On February 25, 2005, Sabine Pass LNG entered into an $822 million senior secured credit facility, or Credit Facility, with a syndicate of 47 financial institutions. Société Générale serves as the administrative agent and HSBC Securities (USA) Inc. serves as collateral agent. The Credit Facility will be used to fund a substantial majority of the costs of constructing and placing into operation the Sabine Pass LNG receiving terminal. Unless Sabine Pass LNG decides to terminate availability earlier, the Credit Facility will be available until no later than April 1, 2009, after which time any unutilized portion of the Credit Facility will be permanently canceled. Before Sabine Pass LNG may make an initial borrowing under the Credit Facility, it will be required to provide evidence that it has received equity contributions in amounts sufficient to fund $216 million of the project costs.

 

Borrowings under the Credit Facility bear interest at a variable rate equal to LIBOR plus the applicable margin. The applicable margin varies from 1.25% to 1.625% during the term of the Credit Facility. The Credit Facility provides for a commitment fee of 0.50% per annum on the daily committed, undrawn portion of the Credit Facility. Administrative fees must also be paid annually to the agent and the collateral agent. The principal of loans made under the Credit Facility must be repaid in semi-annual installments commencing six months after the later of (i) the date that substantial completion of the project occurs under the EPC agreement and (ii) the commercial start date under the Total TUA. Sabine Pass LNG may specify an earlier date to commence repayment upon satisfaction of certain conditions.
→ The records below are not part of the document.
Calculated properties

the aqueous cleavage of the Si-N bond of Si(NH2)2F-NHSiH3 (a cluster model of silicon nitride) by water (helped by NH4⁺) (3 further explicit waters, etchant at 1 mol/L, associative path) was studied in PBE0-D3(BJ)/SMD//B3LYP-D4 (remark: this method missed its lab check), where its Gibbs energy of the reactant complex relative to the separated reactants (25 °C) equals 18.3 kJ/mol, its Gibbs energy of the first transition state relative to the separated reactants (Si-O forms, 25 °C) equals 41.6 kJ/mol, its Gibbs energy of the first intermediate relative to the separated reactants (adduct, 25 °C) equals 31.0 kJ/mol, its Gibbs energy of the second transition state relative to the separated reactants (H transfer, 25 °C) equals 35.5 kJ/mol, its Gibbs energy of the second intermediate relative to the separated reactants (adduct, 25 °C) equals 30.3 kJ/mol and its Gibbs energy of the third transition state relative to the separated reactants (2 H transfers, 25 °C) equals 30.7 kJ/mol. Within ωB97M-V/SMD//B3LYP-D4, the aqueous cleavage of the Si-H bond of Si(SiH3)3-H (a cluster model of silicon) by HF with H3O⁺ (3 further explicit waters, etchant at 1 mol/L, its parts already together, direct path with no adduct) (remark: this method missed its lab check) is found to have a Gibbs energy of the reactant complex relative to the separated reactants (25 °C) of 33.5 kJ/mol, a Gibbs energy of the transition state relative to the separated reactants (Si-F forms, Si-H breaks and 3 H transfers, 25 °C) of 113.8 kJ/mol and a Gibbs energy of the product complex relative to the separated reactants (25 °C) of -20.4 kJ/mol. the aqueous cleavage of the Si-O bond of Si(OH)3-OH by H2SO4 (3 further explicit waters, etchant at 1 mol/L, its parts already together, associative path) was studied in ωB97M-V/SMD//B3LYP-D4 (remark: this method missed its lab check), where its Gibbs energy of the reactant complex relative to the separated reactants (25 °C) equals 12.7 kJ/mol, its Gibbs energy of the first transition state relative to the separated reactants (Si-O forms and 2 H transfers, 25 °C) equals 50.1 kJ/mol, its Gibbs energy of the first intermediate relative to the separated reactants (adduct, 25 °C) equals 41.8 kJ/mol, its Gibbs energy of the second intermediate relative to the separated reactants (adduct, 25 °C) equals 43.3 kJ/mol, its Gibbs energy of the second transition state relative to the separated reactants (Si-O breaks, 25 °C) equals 45.6 kJ/mol and its Gibbs energy of the product complex relative to the separated reactants (25 °C) equals 20.8 kJ/mol. the reaction of H3O⁺(aq) with the Nb2O5 model cluster NbO(OH)2-ONbO(OH)2 that hydrolyzes the Nb–O bond (3 further explicit waters, etchant at 1 mol/L, hydrolysis) was studied in r2SCAN-D4/SMD//B3LYP-D4 (remark: this method missed its lab check; includes the metal's uptake of water; the metal may hold too few waters; forms with a further bridge, which can be much lower, were left out), where its Gibbs energy of the reactant complex relative to the separated reactants (25 °C) equals -14.5 kJ/mol and its Gibbs energy of the product complex relative to the separated reactants (25 °C) equals 31.2 kJ/mol.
Calculated properties

We ran harmonic transition-state theory on r2SCAN+rVV10//rev-vdW-DF2 on the reaction Cu(dmap)2* → Cu(CH3N(CH3)CH2CH(CH2)O)(dmap)* + H* on Al-terminated θ-CuAl2(001) (dmap: 1-dimethylamino-2-propoxide) (remark: the same calculation in rev-vdW-DF2 missed its lab check on barriers; a bond is so stretched that an adsorbate may be little more than its pieces) and found that its lg(k_rev/s⁻¹) at 300 °C, site-normalised, unit coverages is 3.2.

When the reaction cyclo[CH(SiH3)CHCHCHCH]* → cyclo[CH(SiH2)CHCHCHCH]* + H* on Si/Ti-terminated C54-TiSi2(131) (axes a < b < c) is calculated with harmonic transition-state theory on r2SCAN+rVV10//rev-vdW-DF2 (remark: the same calculation in rev-vdW-DF2 missed its lab check on barriers; an adsorbate has partly split), the lg(k_rev/s⁻¹) at 300 °C, site-normalised, unit coverages is 11.5.

When the reaction CCN* → CN* + C* on Co/Si-terminated CoSi(100) is calculated with harmonic transition-state theory on rev-vdW-DF2 (remark: this method missed its lab check on barriers; the surface itself rearranges), the lg(k_rev/s⁻¹) at 300 °C, site-normalised, unit coverages is 4.4.

We ran harmonic transition-state theory on rev-vdW-DF2 on decomposition of adsorbed SiH3SiH2 to adsorbed SiH3 and adsorbed SiH2 on the Ru(10-15) surface (remark: this method missed its lab check on barriers; a lower path, on which other bonds change too, may exist) and found that its lg(k_rev/s⁻¹) at 300 °C, site-normalised, unit coverages is 4.3.

We ran harmonic transition-state theory on RPBE//rev-vdW-DF2 on the reaction Ni(Me-amd)* → Ni* + Me-amd* on Al/Ni-terminated NiAl(110) precovered with 4.3 CN per nm² (0.94 nm² cell, Me-amd: N,N'-dimethylacetamidinate) (remark: the layer rearranges into a higher form than its reference, and a lower one may exist; the saddle has no imaginary mode on a rigid slab; the search may have missed a lower arrangement of the layer) and found that its lg(k_rev/s⁻¹) at 300 °C, site-normalised, unit coverages is 5.5.

We ran harmonic transition-state theory on rev-vdW-DF2 on decomposition of adsorbed Al(CH3)2I to adsorbed Al(CH3)I and adsorbed CH3 on the Mo(110) surface (remark: this method missed its lab check on barriers; an adsorbate has partly split; a pose with a barely broken bond is lower; no saddle was found on the path; a reactant or product has no intact minimum; further bonds break past the saddle) and found that its lg(k_rev/s⁻¹) at 300 °C, site-normalised, unit coverages is -9.1.

When the reaction NH3* + O* → NH2* + OH* on Al-terminated γ-TiAl(110) is calculated with harmonic transition-state theory on optB88-vdW//rev-vdW-DF2 (remark: the same calculation in rev-vdW-DF2 missed its lab check on barriers; the surface itself rearranges), the lg(k_rev/s⁻¹) at 300 °C, site-normalised, unit coverages is 8.6.

When the reaction Si3H8* → SiH3SiHSiH3* + H* on Ru/Si-terminated CsCl-type RuSi(110) precovered with 1.2 dmbd per nm² (1.7 nm² cell, dmbd: 2,3-dimethylbutadiene) is calculated with harmonic transition-state theory on optB88-vdW//rev-vdW-DF2 (remark: the same calculation in rev-vdW-DF2 missed its lab check on clean surfaces' barriers; a bond is so stretched that an adsorbate may be little more than its pieces; an adsorbed state may be short-lived; the surface itself rearranges), the lg(k_rev/s⁻¹) at 300 °C, site-normalised, unit coverages is 11.4.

In any event, payments under the Credit Facility must commence no later than October 1, 2009, and all obligations under the Credit Facility mature and must be fully repaid by February 25, 2015.

 

The Credit Facility contains customary conditions precedent to the initial borrowing and any subsequent borrowings, as well as customary affirmative and negative covenants. The obligations of Sabine Pass LNG under the Credit Facility are secured by all of Sabine Pass LNG’s personal property, including the Total and Chevron USA TUAs, and the partnership interests in Sabine Pass LNG.